I’ve been holding out on you guys. You thought I was a professional, thirty-mumble-year-old copyeditor and writer trying to get through her day. In fact, I am ten years old.
I’ve been working on an essay about Scary Things to Talk About since January. It has gone through many iterations, and most days it makes me want to curl up on my bed with the
teddy bear dog.
You know how you’re told to write about the things you’re not supposed to talk about? You know how you’re supposed to write directly about your fears? I’ve nodded along with this advice for years. But it turns out this doesn’t mean I should write about spiders or my fear of heights. It means I have to write about things that scare me for reasons I don’t really understand. I have to figure out why they scare me, and write them down.
Today is the day I’m going to send that essay out into the world. I was looking for work clothes and then turned to DP, and said, “I’m not sure I can figure out what to wear to work AND submit the essay.” DP is a nice enough man that he didn’t call me out on being the fragilest flower in the world.

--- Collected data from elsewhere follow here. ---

* MgO (space group Fm-3m), B on Mg's site next to Na on Mg's site, charge 0, Cs symmetry, local vibrational mode: the 2nd highest of 4: RPBE at r2SCAN's lattice (remark: its lab check passed, but had no case like this) harmonic wavenumber 1072 cm-1
* underdense amorphous InGaZnO4 of density 5.24 g/cm³, Ga atom (neighbours O at 1.84, 1.88 and 1.91 Å; nearest metal Zn at 2.68 Å; 1.57 Å from the defect) with the most spin in its sphere at an O vacancy (charge +1; the missing O was bonded to 1 In, 1 Ga and 1 Zn; nearest metals Ga at 1.6 Å, Zn at 2.4 Å, In at 3.3 Å, Zn at 3.3 Å and Zn at 3.4 Å): r2SCAN meta-GGA (remark: a learned potential made the glass; this form is never the stable one in HSE06) net s spin on the atom (in its PAW sphere) 0.128 electrons, net p spin on the atom (in its PAW sphere) 0.112 electrons, net d spin on the atom (in its PAW sphere) 0.007 electrons
* HfCu2P2 (space group P-3m1), r2SCAN structure: HSE06 + Boltzmann transport with a constant mean free path (remark: not checked against measurements) transverse orbital magnetoresistance Δρ/ρ (averaged over three axes, with field times mean free path at 100 T nm) 2.9 %, transverse orbital magnetoresistance Δρ/ρ (averaged over three axes, with field times mean free path at 1000 T nm) 110 %, longitudinal orbital magnetoresistance Δρ/ρ (averaged over three axes, with field times mean free path at 100 T nm) 1.1 %, longitudinal orbital magnetoresistance Δρ/ρ (averaged over three axes, with field times mean free path at 1000 T nm) 29 %
* 4H-silicon carbide, N–N complex (N_i–N_C), 4H polytype, charge 0, on the C site with 4 Si at 1.88 to 1.90 Å: r2SCAN meta-GGA Bader charge of Si (one atom 2.0 Å from the defect's centre) 2.83 e, Bader charge of Si (mean over 3 atoms 2.1 Å from the defect's centre) 2.83 e, Bader charge of C (mean over 4 atoms 3.0 Å from the defect's centre) -2.72 e, Bader charge of C (one atom 3.1 Å from the defect's centre) -2.71 e, Bader charge of C (mean over 7 atoms 3.2 Å from the defect's centre) -2.75 e, Bader charge of Si (one atom 3.7 Å from the defect's centre) 2.74 e
* thermal ALD of NiSi2 on Si-terminated NiSi2(111) from Ni(iPr-dad)2, then SiCl4, then H2, doses: 10 Pa for 2 s then 100 Pa for 10 s then 100 Pa for 10 s, with 5 s purges, iPr-dad: 1,4-diisopropyl-1,4-diazabutadiene: a mean-field microkinetic model on RPBE//rev-vdW-DF2 (worse than guessing on published processes) (remark: this model missed its lab check; growth from the precursor alone may be false; the model has no sink for the precursor's carbon, so any that stays limits growth; no growth of NiSi2; that may be false, as this functional puts deposition too far uphill) net Ni growth per cycle (400 °C) 0.00 atoms/nm², net Si growth per cycle (400 °C) 0.00 atoms/nm²
* wet-etch step in which aqueous OH⁻ breaks the SiH-Si dimer backbond of the H-capped Si9 cage cut from Si(100), 3 further explicit waters, etchant at 1 mol/L, associative path: B3LYP-D4/C-PCM (remark: this method missed its lab check) Gibbs energy rise at 25 °C (between the two points that set ωB97M-V's barrier) 62.3 kJ/mol
* amorphous Si3N4 with 4.3×10¹⁴ cm⁻² NH2 and 4.3×10¹⁴ cm⁻² NH, reaction N-H* + SiMe2(nOct)(NMe2) → N-SiMe2(nOct)* + HNMe2 (SiMe2(nOct)(NMe2) = (dimethylamino)dimethyl(octyl)silane), 2.33 nm² cell: r2SCAN+rVV10 (remark: this method missed its lab check on barriers; its edge-sharing tetrahedra may be unusually reactive; one patch of a glass that a learned potential made; the slab has a lower form) activation barrier (from the adsorbed state) 1.52 eV, transition-state energy (relative to the separated reactants) 0.42 eV
* tantalum (space group Im-3m, #229), in uniaxial strain normal to (100), lateral lattice held: r2SCAN meta-GGA (remark: past the first instability in r2SCAN) volume change (at 21% tensile strain) 21.0 %, volume change (at 24% tensile strain) 24.0 %, volume change (at 27% tensile strain) 27.0 %, volume change (at 30% tensile strain) 30.0 %, volume change (at 33% tensile strain) 33.0 %, volume change (at 36% tensile strain) 36.0 %
* reaction Ni(CH2CHCH)(Cp)* → Ni(Cp)* + CH2CHCH* on Al/Ni-terminated NiAl(110): RPBE//rev-vdW-DF2 (remark: this method puts whole depositions too far uphill) reaction energy (each species adsorbed separately) -0.27 eV
* gas-phase reaction InFI⁻ → InI + F⁻: ωB97M-V//ωB97X-D3(BJ) (remark: not checked against measurements) dissociation energy at 0 K 2.80 eV
* Mn substituting for Al at the coincidence interface of RuAl(110) with Ti-terminated TiN(111), one solute atom per 1.64 nm², matched at 13:21 surface cells, rotated by 11.3°, TiN strained by 1.7% and -1.2%: RPBE (remark: not checked against measurements; an idealized interface, with no sites tried inside the TiN) segregation energy from a substitutional site in bulk RuAl (negative if bound) (most stable site) -0.04 eV
* substitutional Cl on the Ru site at the Σ3 (111)[1-10] symmetric tilt grain boundary of CsCl-type RuAl, one solute atom per 0.62 nm²: r2SCAN meta-GGA (remark: not checked against measurements) segregation energy from a substitutional site in bulk RuAl (negative if bound) (most stable site) -0.89 eV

Simulation summary

Within DFT-LDA, GeAs2S4 [R-3m, no. 166] is found to have a lowest optical phonon at the zone centre (negative if imaginary) of 49.40 cm⁻¹.
Within r²SCAN, CdTl4P4S [R3m, no. 160] (at 1 GPa) is found to have a lowest optical phonon at the zone centre (negative if imaginary) of 24.91 cm⁻¹.
Within r²SCAN, Li2TlPO4 [I-42m, no. 121] is found to have a lowest optical phonon at the zone centre (negative if imaginary) of 52.92 cm⁻¹, a mean electronic relative permittivity of 3.452, a long-wavelength refractive index (mean over directions) of 1.858 and a birefringence (extraordinary less ordinary index) of -0.019.
Within PET-OMat-S (machine-learned potential), Nb4Cr [I4/m] is found to have a lowest optical phonon at the zone centre (negative if imaginary) of 131.7 cm⁻¹.
PtS [P42/mmc] (-1% uniaxial strain along [100]) was studied in r²SCAN, where its lowest optical phonon at the zone centre (negative if imaginary) equals 108.6 cm⁻¹.
Within r²SCAN, FeRuSi8 [Cmmm, no. 65] is found to have a lowest optical phonon at the zone centre (negative if imaginary) of -168.0 cm⁻¹.
Ba2SrMn2O8 [R-3m, no. 166] (+1.5% biaxial strain in the (0001) plane, other dimensions held) was studied in r²SCAN, where its lowest optical phonon at the zone centre (negative if imaginary) equals -53.03 cm⁻¹.
HfPtS2 [R-3m, no. 166] was studied in r²SCAN, where its lowest optical phonon at the zone centre (negative if imaginary) equals 55.58 cm⁻¹.
Sb3GaS4Te2 [Cm, no. 8] (on the lattice of In3GaS4Te2) was studied in GGA-PBEsol, where its lowest optical phonon at the zone centre (negative if imaginary) equals 30.24 cm⁻¹.
In3Al2P2Sb3 [R3m, no. 160] (+3% uniaxial strain along [1-100], other dimensions held) was studied in GGA-PBEsol, where its lowest optical phonon at the zone centre (negative if imaginary) equals 26.65 cm⁻¹.
SnO2 [Pbca, no. 61] (+0.5% biaxial strain in the (001) plane) was studied in CAM-B3LYP (remark: doubtful: this method may have relaxed the cell to another structure than the given one), where its lowest optical phonon at the zone centre (negative if imaginary) equals 75.93 cm⁻¹.
Ba6S5 [C2/m, no. 12] was studied in GGA-PBEsol, where its lowest optical phonon at the zone centre (negative if imaginary) equals 66.64 cm⁻¹.
MgGa2S3Se [P1] was studied in SevenNet-l3i5 (machine-learned potential), where its lowest optical phonon at the zone centre (negative if imaginary) equals 90.11 cm⁻¹.
Within r²SCAN, Cd2Zn2S3Se [Cmm2] (+2.4% uniaxial strain along [010]) is found to have a lowest optical phonon at the zone centre (negative if imaginary) of 53.69 cm⁻¹, a mean electronic relative permittivity of 5.759 and a long-wavelength refractive index (mean over directions) of 2.400.
Ba3Sc4O9 [R-3] was studied in GGA-PBEsol, where its lowest optical phonon at the zone centre (negative if imaginary) equals 52.59 cm⁻¹, its mean electronic relative permittivity equals 4.757, its long-wavelength refractive index (mean over directions) equals 2.181 and its birefringence (extraordinary less ordinary index) equals 0.062.
CdZnSeTe [I212121] was studied in HSE, where its lowest optical phonon at the zone centre (negative if imaginary) equals 48.37 cm⁻¹.
Within r²SCAN, Pb4CGe3 [P-4m2] (-1.5% biaxial strain in the (001) plane) is found to have a lowest optical phonon at the zone centre (negative if imaginary) of 26.62 cm⁻¹.
AgAs3O6 [P2/m] was studied in HSE, where its lowest optical phonon at the zone centre (negative if imaginary) equals -214.9 cm⁻¹.
Within MACE-MPA-0 (machine-learned potential), Ni5AgSn2 [Amm2, no. 38] is found to have a lowest optical phonon at the zone centre (negative if imaginary) of 63.77 cm⁻¹.
Within PET-MAD-S 1.6 (machine-learned potential), LaRu2SiAs [I4mm] is found to have a lowest optical phonon at the zone centre (negative if imaginary) of 96.44 cm⁻¹.
Within PET-OMAD-S (machine-learned potential), Li2BaMg2Ga2 [R-3m, no. 166] is found to have a lowest optical phonon at the zone centre (negative if imaginary) of 61.35 cm⁻¹.
Ni7Cu [Fm-3m] was studied in GGA-PBEsol, where its lowest optical phonon at the zone centre (negative if imaginary) equals 144.7 cm⁻¹.
Within r2SCAN+D3(BJ), Mg2Al2S2Se3 [P-3m1, no. 164] (-4.5% uniaxial strain along [1-100]) is found to have a lowest optical phonon at the zone centre (negative if imaginary) of 37.08 cm⁻¹.
BaHOCl [P6_3mc, no. 186] (on the lattice of BaHOBr) was studied in r²SCAN, where its lowest optical phonon at the zone centre (negative if imaginary) equals 25.48 cm⁻¹, its mean electronic relative permittivity equals 2.545, its long-wavelength refractive index (mean over directions) equals 1.595 and its birefringence (extraordinary less ordinary index) equals -0.030.
Pt2Mo-type VNi2 [Immm] was studied in HSE12, where its lowest optical phonon at the zone centre (negative if imaginary) equals 181.2 cm⁻¹.
CuAsS2 [Pnma] was studied in r²SCAN, where its lowest optical phonon at the zone centre (negative if imaginary) equals 36.11 cm⁻¹, its mean lattice thermal conductivity at 300 K equals 2.858 W/(m K) and its mean lattice thermal conductivity at 300 K with a single isotope of each element equals 2.864 W/(m K).
Within r²SCAN, Li3PTeSe3 [Cm, no. 8] (-0.75% biaxial strain in the (100) plane) is found to have a lowest optical phonon at the zone centre (negative if imaginary) of 47.67 cm⁻¹, a mean electronic relative permittivity of 5.240 and a long-wavelength refractive index (mean over directions) of 2.289.
Si7C [Amm2] (+3.38% shear strain between [100] and [001]) was studied in MACE-MPA-0 (machine-learned potential), where its lowest optical phonon at the zone centre (negative if imaginary) equals 104.2 cm⁻¹.
Within EAM (force field), Ta8Al [I4/mmm, no. 139] (+1% biaxial strain in the (001) plane) is found to have a lowest optical phonon at the zone centre (negative if imaginary) of 67.94 cm⁻¹.
HfIrAuSn [I-4m2, no. 119] was studied in GGA-PBEsol, where its lowest optical phonon at the zone centre (negative if imaginary) equals 72.03 cm⁻¹.
Within HSE, Heusler Co2MnGa (+4.5% uniaxial strain along [111]) (remark: doubtful) is found to have a lowest optical phonon at the zone centre (negative if imaginary) of 144.6 cm⁻¹.
Within GGA-PBEsol, Y6InSnC2 [Fm-3m, no. 225] (on the lattice of Y6SnGeC2) is found to have a lowest optical phonon at the zone centre (negative if imaginary) of 62.62 cm⁻¹.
First-principles data

According to DFT (PBE), a (110)-cut slab of NiAl (around 8 angstroms thick, outermost aluminum swapped out for gallium) has a D(E) averaged from about 0.2 eV below to about 0.2 eV above E$_{F}$ of 0.528 states/eV per atom.
According to r2SCAN meta-GGA, HfTiGeSi$_{3}$ (C2, #5) has a D(E) averaged from about 0.2 eV below to about 0.2 eV above E$_{F}$ of 0.325 states/eV per atom.
When MoO3 (Pnma) is measured, the electron affinity is 6.4 eV. At the PBE0@PBE level, a two-dimensional structure of α-MoO$_{3}$ (Pnma, #62) (1-layer slab) shows an electron affinity χ of 6.0 eV.
At the PET-OMat-S (machine-learned potential) level, AlBNSb (R3m, #160) shows an atomic volume of 15 Å³ per atom.
At the PET-OMAD-S (machine-learned potential) level, ZrSn$_{3}$O$_{8}$ (R$\bar{3}$, #148) shows a bulk modulus B of 213 GPa.
Measurements on bulk Ti (P63/mmc) find a band gap of 0 eV (a metal, no gap). According to DFT (PBEsol), the (10$\bar{1}$0) surface of alpha-Ti (10.1 Å thick film) has a computed energy band gap of 0.0 eV.
According to DFT (PBE), the neutral point defect Al$_{\mathrm{i}}$ in wurtzite AlN (P6$_{3}$mc, #186) (+1% biaxial (0001) strain, 36-atom supercell, Al-rich conditions) (remark: doubtful: it includes the strain energy of another functional's geometry) has an E$_{form}$ of 10.2 eV.
At the PET-OMat-S (machine-learned potential) level, Zn substituting for Hg (site 2 of 2) in Hg6Si2O7 (C2/m) (1 in 12) shows a substitutional energy of -0.9 eV.
At the r2SCAN meta-GGA level, a (100)-cut slab of ThSb$_{2}$ (around 9 angstroms thick, outermost antimony swapped out for bismuth) (remark: doubtful) shows a D(E) averaged from about 0.2 eV below to about 0.2 eV above E$_{F}$ of 0.647 states/eV per atom.
At the DFT (PBEsol) level, the neutral point defect Al$_{\mathrm{Ga}}$ (next to 3 As and 1 P) in Ga$_{2}$AlP$_{2}$As (P3m1, #156) (pure-element reservoirs, 24-atom supercell) shows an E$_{form}$ of -0.2 eV.
According to DFT (PBEsol), the (10-10) surface of Pt2Al3 (P-3m1) (14.6 Å film) has a work function of 4.7 eV.
According to PBEsol+D3(BJ), the (110) surface of Na4H3F (P4/mmm) (7.1 Å film) (remark: doubtful: it includes the strain energy of another functional's geometry) has a surface formation energy of 0.5 J/m².
At the DFT (PBEsol) level, the point defect Si$_{\mathrm{Al}}$ (7-fold site) in EuGaAl$_{2}$As (P3m1, #156) (1 in every 12 substituted) shows a total magnetic moment per cell of 41.54 Bohr magnetons and a maximum spin magnetic moment on a single atom of 6.683 Bohr magnetons.
According to DFT (PBE), the (100) surface of LaPd$_{2}$Sb$_{2}$ (P4/nmm, #129) (9.4 Å thick film) has a surface formation energy of 0.7 J/m².
At the PBE+D3(BJ) level, the point defect As$_{\mathrm{Te}}$ (site 2 of 2) in InGa$_{3}$Te$_{2}$S$_{2}$ (P3m1, #156) (1 in every 8 substituted) shows a unit cell dimension a of 3.900 angstrom, a length of lattice vector c of 16.11 angstrom, a ⟨d⟩ from the doped site to its 3 NNs of 2.447 angstrom and an atomic volume change ΔΩ/Ω$_{0}$ of -2.149 %.
According to DFT (PBEsol), the (11-20) surface of B4N3P (P3m1) (5.4 Å film) has an electron affinity χ of 4.2 eV.
According to HSE06@PBE, the (100) surface of Cd$_{2}$HgF$_{6}$ (Immm, #71) (7.7 Å thick film) has an electron affinity χ of 4.8 eV.
According to DFT-LDA, the (010) surface of GeSiP$_{2}$ (Cm, #8) (6.9 Å thick film) (remark: doubtful: it includes the strain energy of another functional's geometry) has a surface formation energy of 0.9 J/m².
According to PET-OMat-S (machine-learned potential), Hf$_{3}$NiSi$_{4}$ (Pm, #6) has a Debye temperature from elastic constants of 302.5 K.
At the DFT (PBEsol) level, KNaTaNbO6 (F-43m) shows a largest normal-mode wavenumber at the simulation cell's Brillouin-zone center of 926.1 cm^-1.
According to r2SCAN meta-GGA, HfTiMo$_{2}$Si$_{4}$ (C2/m, #12) has an atomic volume of 15 Å³ per atom.
According to DFT (PBEsol), the (001) surface of β-SnF$_{2}$ (16.5 Å thick film) has an ionization potential (IP) of 5.7 eV.
According to MS2, the (100) surface of TiPdSi$_{2}$ (P2$_{1}$/m, #11) (9.7 Å thick film) has a work function of 4.6 eV.
At the MACE-MPA-0 (machine-learned potential) level, In substituting for Al in MoRu2Al (Fm-3m) (1 in 8) shows a substitutional energy of 1.8 eV.
According to DFT (PBEsol), Fe$_{3}$CoNi$_{4}$ (Pm, #6) has a mean interatomic distance between cobalt and its 12 nearest neighbouring atoms of 2.468 angstrom and a mean interatomic distance between nickel and its 12 nearest neighbouring atoms of 2.470 angstrom.
At the r2SCAN meta-GGA level, Ta3W4 (R3) shows a unit cell dimension a of 11.99 angstrom and a length of lattice vector c of 2.805 angstrom.
According to PBEsol+D3(BJ), the point defect Se$_{\mathrm{Te}}$ in trigonal Te (P3$_{1}$21, #152) (1 in every 27 substituted) (remark: doubtful: it includes the strain energy of another functional's geometry) has a substitutional energy of 0.0 eV.
According to DFT-LDA, the (10$\bar{1}$1) surface of A-type Lu$_{2}$O$_{3}$ (P$\bar{3}$m1, #164) (8.1 Å thick film) has an ionization potential (IP) of 5.9 eV.
According to WC, the (001) surface of rock-salt TaC (Fm$\bar{3}$m, #225) (4.4 Å thick film) has a computed energy band gap of 0.0 eV.
According to PBE+D3(BJ), Sn$_{2}$GeSe$_{6}$ (C2/m, #12) has an atomic volume of 24 Å³ per atom.
According to PBE+D3(BJ), the neutral point defect V$_{\mathrm{S}}$ in W$_{2}$SSe$_{3}$ (P3m1, #156) (24 atoms per supercell) has an average outward displacement of the defect's nearest neighbors of -0.046 angstrom and a maximum host-atom displacement of 0.053 angstrom.
According to PET-OMat-S (machine-learned potential), the (001) surface of Ru$_{2}$Al$_{3}$ (I4/mmm, #139) (7.1 Å thick film) has a surface formation energy of 1.2 J/m².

“I think I’m going to put on my favorite pjs, submit, and then get dressed for work.”
“Mm-hm,” he said.
And sitting here in my favorite star pajamas, I feel ten years old. I’m relying on a modicum of physical comfort to deal with something that is emotionally difficult. And it’s all so fucking petty, but it is my life.
There are days when I understand why toddlers have meltdowns over tiny shifts in their physical lives. I think we all have similar impulses, just a hell of a lot more self-control and experience to put it all in perspective.
C’mon, make me feel better about my current delicate flower status. What stupid childish things do you do?